- Peace Garden: You want change?

You want change?

Sunday, January 06, 2008

Kucinich on Bill Moyers Journal
How can you have a debate if you don't have a voice that challenges all the others? Right now every other Democrat on that stage will be for keeping our troops in Iraq through at least 2013. Everyone else on the stage will be there for the continuation of NAFTA and the WTO. I mean, my position on the American political scene is to show people that there's a whole different direction that America can take here at home and in the world. And the Democratic Party in narrowing the choices and in the media, in trying to block the point of view that I represent, is really doing a disservice to the American people.
...But that's the point that I'm making is, look, we already know that the coverage of this election has been focusing on three candidates. Well, if you look at the records of those three candidates, they're not too much apart.

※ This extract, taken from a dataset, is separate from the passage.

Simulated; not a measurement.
{"film": "amorphous In–Ga–Zn oxide (In:Ga:Zn = 2:1:3)", "defect": "one F in place of an O", "series": "F atoms in place of O in amorphous In–Ga–Zn oxide (In:Ga:Zn = 2:1:3), from site to site", "method": "Plane-wave PAW DFT in our DFT code, at the one k-point (¼, ¼, ¼) and at the film's own fixed lattice. r²SCAN found the structures, with the middle of a smooth cutoff at 330 eV in the searches and then at 540 eV. HSE06, DD-PBE0 and HISS are single points at those structures, at 510 eV. DD-PBE0 has 1/ε∞ = 0.26 of exact exchange, by the film's calculated ε∞, and HISS is a double range-separated hybrid. An even number of electrons was relaxed without spin, and then tested for a lower magnetic state in r²SCAN, but not in the hybrids. \"HSE06, relaxed\" is no single point, but has each structure converged again in HSE06. At each charge DFT relaxed starting structures about the site. Where a first round of those gave a form of the wanted sort, with an even number of electrons, a learned potential proposed more. The lowest form of that sort was taken, which needn't be the lowest in the cell. Where hops were searched, it then settled, step by step, into any lower minimum that it reaches, with its charge kept, over less than 0.2 eV or before any hop. The film wasn't annealed about it. At +1 it's the ion F⁻ at the chosen O's site, or within 2.5 Å of it. At −1, r²SCAN searched for a form that traps two further electrons on metals, of which one lies within 4.2 Å of that site or of the ion. Its starts had the ion at or beside its site, so its parting into a neutral vacancy and a distant ion wasn't searched. Where there is none, or the level (+1/−1) lies over the conduction edge, it's a shallow donor as far as this search shows, and any such trap is at most metastable. Charge 0 wasn't searched, since all three traps of one electron that we tested gave it to the band in a larger cell. A formation energy has the Fermi level at the same method's conduction edge, counts F from ½F₂ and O from ½O₂ at rest, and has Kumagai and Oba's correction for a charge's images. A level (q/q′) is the Fermi level at which those charges' lowest forms tie. Unless they say otherwise, levels are counted from the same method's conduction edge in the perfect cell, with its atoms at rest, so a positive one is in the band. The valence edge is that cell's highest filled level, and a level under it means that the holes would rather be in the band. Two charges' forms may lie at different places, and what is calculated from both then includes the energy of that move. The edges are from a 2×2×2 mesh through Γ. Electrons that spread over more than a quarter of the atoms are the band's, and give no value. Atoms' charges and spins, lengths and harmonic wavenumbers are r²SCAN's, the last with all but the defect's own atoms held. A free energy adds the ideal gases, those atoms' modes and an O₂'s spin states, less the chosen O's three modes for each O of the film that those atoms include or replace, and no other change in the film's vibrations or edges. To see whether the glass itself had relaxed, each of r²SCAN's forms was undone and relaxed, which can miss a gain. A form one hop away wasn't, and may include one. It's the end of a hop that was recorded, and others may end lower. In, Ga and Zn count as bonded to O, F or N within 2.65, 2.35 and 2.5 Å, and to Cl within 0.35 more. Two anions are bonded within 2.1 Å, or 2.3 with Cl. A metal's count of O leaves out an added O₂. Its bond to O is broken or made if it passes that length by 0.15 Å on both sides. Coordinates are in Å from the middle of the defect's anions, or from the O that has most of a lone hole, as are a form's distances to the chosen site and to other forms. The film's change leaves out any atom that is added or taken out, with its bonds.", "film's_making": "The film is modelled by 7 cubic, periodic and stoichiometric cells of 162 atoms, with no surface and no hydrogen of their own. A learned potential cooled each from a melt, at 10 K/ps from 1,900 to 700 K, at no pressure. 3 more of this film's cells were dropped for beginning to crystallise. r²SCAN relaxed the cells to zero pressure, though a cube keeps a shear stress of about 1 GPa, and aged them: it put a vacancy (neutral, and +2) or a proton at each O, or a hydride beside each metal atom, relaxed, undid that and relaxed again, and kept any form that was over 0.04 eV lower with no O–O or metal–metal bond. A wider search can still find lower ones. A sputtered or ALD film isn't made so, and its structure may differ.", "known_errors": "At 30 sites of ten such defects in three compositions, r²SCAN's search was repeated with up to twice the starts and other random shakes. Of their 55 forms, 51 kept their energy within 0.05 eV. The other four differed by 0.3 to 0.5 eV (20 to 35% of r²SCAN's mean gap), two each way, so a search can miss a lower form. The two that fell were among the five traps beside F or Cl, so the level (+1/−1) may well be too high, there by 0.15 eV. A neutral vacancy at the site, with the ion at the best place that was found for an added one, is often lower than the form at −1. Built and relaxed at ten sites each, and where it kept its electrons, it was up to 0.15 eV lower for F, but 1.0 to 1.7 at five of Cl's, which would lower the level by 35 to 60% of that gap. In cells four times as large, relaxed again in r²SCAN at the lower cutoff and with no new search, 55 formation energies moved by 0.13 eV, and 39 levels by 0.12 (root mean squares; both about 9% of that gap). Those of charged added O, of two holes and of two trapped electrons moved by up to 0.5. Those figures leave out five more traps of two electrons, which were tried later as they seemed frail. Of all ten, two of the four whose filled level lay within 0.55 eV of r²SCAN's conduction edge gave their electrons to the band there, and none of the six deeper ones did. At the same structures, 16 r²SCAN levels differed in VASP by 0.04 eV, and 47 formation energies by 0.08 (root mean squares; 3 and 6% of that gap). From each method's conduction edge, 27 two-electron levels of added O, and of N, F or Cl in an O's place, lay on average 0.60 eV higher in r²SCAN than in the RPA with G₀W₀'s edge, and 0.42 higher in HSE06 (20 and 14% of G₀W₀'s gap). DD-PBE0's and HISS's differed from the RPA's by 2 and 4% of it (root mean squares).", "lab_check": "No energy or level of this defect in an amorphous film was compared with a measurement, so those and their trends with composition are unchecked. In crystals, the enthalpies of making ZnF₂ and GaF₃ from their metals' oxides and F₂, with O₂ given off, were compared with measured ones, at 298 K and with r²SCAN's harmonic modes. HSE06's were 2.5% off (0.05 eV for each F; a root mean square), within our bar of 0.2 eV, r²SCAN's and DD-PBE0's 3%, and HISS's 6%. In crystalline In₂O₃ and ZnO, r²SCAN's search found no form that traps further electrons. That agrees with measured films of In₂O₃ and (Mg,Zn)O, in which F is a shallow donor, though most of their F gives no carrier. HSE06's gap of amorphous InGaZnO₄ is 21% under measured ones, and DD-PBE0's and HISS's are 8 to 9% over.", "cell": {"atoms": "In24 Ga12 Zn36 O90", "side_Å": 12.69, "film's_density_g/cm³": 6.06}, "site": "cell 3, site 121 (In2Zn2), an O that was chosen at random, apart from its cell's others", "that_O_in_the_perfect_film": {"its_metals_(and_how_many_O_each_has)": "Zn at 1.98 Å (4 O), Zn at 2.02 Å (4 O), In at 2.07 Å (4 O), In at 2.23 Å (6 O)", "Bader_charge_e": -1.29, "electron's_potential_energy_over_the_mean_at_O_eV": -0.15, "atoms_within_3.5_Å_of_it_xyz": "O 0.00 0.00 0.00; Zn -0.50 -1.90 -0.23; Zn 0.48 0.99 -1.70; In -1.50 0.62 1.28; In 2.16 -0.43 0.35; O 1.95 -0.35 -1.91; O 1.34 -2.45 0.44; O 0.95 2.67 -0.79; O -2.24 -2.07 0.57; O -3.17 0.42 -0.09; O 0.03 -2.76 -1.83; O -1.09 -0.10 3.14; O 1.76 2.14 1.90; O -0.90 1.21 -3.01; O -1.31 2.66 1.60; O 2.23 -0.56 2.48; Zn -2.58 1.18 -1.97"}, "cell's_gap_eV": {"r²SCAN": 1.1, "HSE06": 2.27, "DD-PBE0": 3.06, "HISS": 3.16, "HSE06, relaxed": 2.33}, "calculated_static_permittivity_in_the_correction": 14.4, "charges": [{"charge": "+1", "starting_structures": "26", "it_is": "a fluoride ion", "its_anions": [{"atom": "F", "its_metals_(and_how_many_O_each_has)": "Zn at 2.13 Å (3 O), In at 2.14 Å (3 O), In at 2.40 Å (5 O)", "Bader_charge_e": -0.8}], "from_the_chosen_site_Å": 0.12, "film's_change": {"furthest_move": "Zn by 0.44 Å", "bonds_made": "1 Zn–O"}, "atoms_within_3.5_Å_xyz": "F 0.00 0.00 0.00; Zn -0.46 -2.06 -0.23; In -1.58 0.62 1.31; In 2.34 -0.47 0.27; Zn 0.82 1.20 -2.05; O 1.39 -2.40 0.39; O 2.02 -0.35 -1.91; O 1.03 2.66 -0.79; O -2.16 -2.00 0.56; O -3.09 0.43 -0.15; O -1.02 -0.14 3.08; O -1.22 2.63 1.56; O 0.12 -2.77 -1.87; O 2.32 -0.58 2.38; O 1.86 2.14 1.86; O -0.79 1.22 -3.07; Zn -2.46 1.20 -2.03", "its_own_atoms'_wavenumbers_cm⁻¹": [365, 264, 169], "formation_energy_eV": {"r²SCAN": -0.98, "HSE06": -0.77, "DD-PBE0": -0.43, "HISS": -0.4, "HSE06, relaxed": -0.73}, "of_which_the_images'_correction_in_r²SCAN_eV": 0.12, "to_add_for_a_free_energy_eV": {"against": "1 bar of F₂ and 0.2 bar of O₂", "100 °C": -0.08, "250 °C": -0.11, "400 °C": -0.14}}, {"charge": "−1", "starting_structures": "42, of which 32 shared their charge with a band, or had no bond to hold it", "it_is": "a fluoride ion, with two electrons trapped near it", "its_anions": [{"atom": "F", "its_metals_(and_how_many_O_each_has)": "Zn at 1.93 Å (3 O), Zn at 2.05 Å (3 O), In at 2.27 Å (5 O)", "Bader_charge_e": -0.79}], "trapped_electrons": {"of_the_highest_filled_level": "In with 3 O has 23% (and gains 0.69 e), In with 5 O has 12% (and gains 0.30 e)", "closest_of_those_metals": "In–In at 2.96 Å, against 4.48 in the perfect film"}, "from_the_chosen_site_Å": 0.19, "film's_change": {"furthest_move": "Zn by 2.76 Å", "move_over_0.5_Å": "3 Zn, 1 In and 1 O", "bonds_broken": "3 Zn–O", "bonds_made": "1 Ga–O and 4 Zn–O"}, "atoms_within_3.5_Å_xyz": "F 0.00 0.00 0.00; Zn 0.02 1.70 0.92; Zn -0.70 -1.91 -0.21; In 2.21 -0.53 0.09; O 1.15 -2.37 0.40; O 0.70 2.79 -0.65; O 2.30 -0.74 -1.99; O -2.45 -1.90 0.47; O 2.18 -0.37 2.31; O -0.14 -2.65 -1.86; O -1.65 2.43 1.42; O -1.25 -0.05 3.06; In -2.81 0.53 1.71; O 1.59 2.29 1.83", "its_own_atoms'_wavenumbers_cm⁻¹": [452, 238, 173], "trapped_electrons'_Kohn–Sham_level_from_the_conduction_edge_eV": {"r²SCAN": -0.14, "HSE06": -0.67, "DD-PBE0": -1.38, "HISS": -1.1}, "formation_energy_eV": {"r²SCAN": 1.98, "HSE06": 1.88, "DD-PBE0": 1.56, "HISS": 1.79}, "of_which_the_images'_correction_in_r²SCAN_eV": 0.08, "to_add_for_a_free_energy_eV": {"against": "1 bar of F₂ and 0.2 bar of O₂", "100 °C": -0.07, "250 °C": -0.1, "400 °C": -0.13}}], "between_the_charges'_forms_in_r²SCAN_Å": {"+1 and −1": 0.3}, "levels_from_the_conduction_edge_eV": {"(+1/−1)": {"r²SCAN": 1.48, "HSE06": 1.33, "DD-PBE0": 0.99, "HISS": 1.09}}, "stablest_of_these_charges_at_the_conduction_edge,_before_any_hop": {"r²SCAN": "+1", "HSE06": "+1", "DD-PBE0": "+1", "HISS": "+1"}, "those_methods_agree_on_it": true, "formation_energy_of_this_site's_bare_vacancy,_before_any_settling_elsewhere,_by_charge_eV": {"+2": {"r²SCAN": 4.28, "HSE06": 4.55, "DD-PBE0": 5.27, "HISS": 5.65, "HSE06, relaxed": 4.59}, "0": {"r²SCAN": 3.6, "HSE06": 3.33, "DD-PBE0": 3.36, "HISS": 3.74, "HSE06, relaxed": 3.34}}, "energy_of_filling_it_from_½F₂,_with_electrons_at_the_conduction_edge_eV": {"from charge 0 to +1": {"r²SCAN": -4.58, "HSE06": -4.1, "DD-PBE0": -3.79, "HISS": -4.14, "HSE06, relaxed": -4.07}, "from charge +2 to +1": {"r²SCAN": -5.26, "HSE06": -5.32, "DD-PBE0": -5.7, "HISS": -6.05, "HSE06, relaxed": -5.32}}, "notes": ["At charge −1, in r²SCAN, the highest filled level lies over the conduction edge or within 0.3 eV of it, so in a larger cell the band may take its electrons.", "At charge −1, relaxing in HSE06 led to another structure, with a move of 1.4 Å, so that has no value.", "At charge −1, the film doesn't go back once the defect is undone, but in r²SCAN stays 2.12 eV over where it began.", "In r²SCAN, HSE06, DD-PBE0 and HISS it's a shallow donor here, unless the ion can leave its site behind, and this form at −1 is at most metastable."], "note_on_the_runs": "A run of rough relaxations has up to four, with the time of all and the steps of the longest.", "run_times": ["rough r²SCAN relaxations of a search, in our DFT code, 30 runs (162 atoms): 70 to 1,496 s each on 4 vCPUs (AMD EPYC, Intel Xeon).", "relaxations with a learned potential, and not DFT (162 atoms): 6 s on one shared H100.", "r²SCAN relaxation and single point, in our DFT code, 4 runs (162 atoms): 144 to 277 s each on 8 vCPUs (AMD EPYC).", "single points in HSE06, DD-PBE0, HISS, with the search for lower states, in our DFT code, 3 runs (162 atoms): 38 to 67 s each on one H100.", "HSE06 relaxation and single point, in our DFT code, 3 runs (162 atoms): 23 to 30 s each on one H100.", "r²SCAN force constants by finite differences, in our DFT code, 3 runs (162 atoms): 279 to 303 s each on 8 vCPUs (AMD EPYC, Intel Xeon).", "the molecule F₂ in each method, with its modes, in our DFT code (2 atoms): 148 s on 8 vCPUs (AMD EPYC).", "the molecule O₂ in each method, in our DFT code (2 atoms): 46 s on one H200.", "single points in r²SCAN, HSE06, DD-PBE0, HISS, with the search for lower states, in our DFT code (162 atoms): 111 s on one H100.", "single points in HSE06, with the search for lower states, in our DFT code (162 atoms): 37 s on one H100."]}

The differences are stylistic, not substantive. And when there's a requirement for a substantive debate, which is all apart from the news coverage, a substantive debate, even the debates themselves have been remarkable for the effort to try to narrow the discussion within the context of the debate itself by apportioning more time to some candidates and less time to others. There are times that the only way I was able to get the question in debate was ask myself a question.
People say you want change, I can give you change for a dollar, you know, if I have it. But the point is real change, transformational change in our society means looking at the engines of our society which has caused wealth to accelerate upwards such as, you know, the military spending, $500 billion budget, borrowing money from China to keep a war going, our trade deficit which is driven by a desire to shift jobs out of this country seeking low wages in places where there are no human rights and environment quality principles or workers' rights, and by energy policies which accelerate the wealth upwards. I think that a more equitable distribution of the wealth ought to be consistent with the message of the Democratic Party. Yet twice, Bill, in two- party platform meetings, I wasn't able to get a not-for-profit healthcare system in the Democratic Party platform in 2000, 2004 because of the hold these insurance companies have on the process.
That's what Mickey was afraid of. The truth - true change - rocking the boat.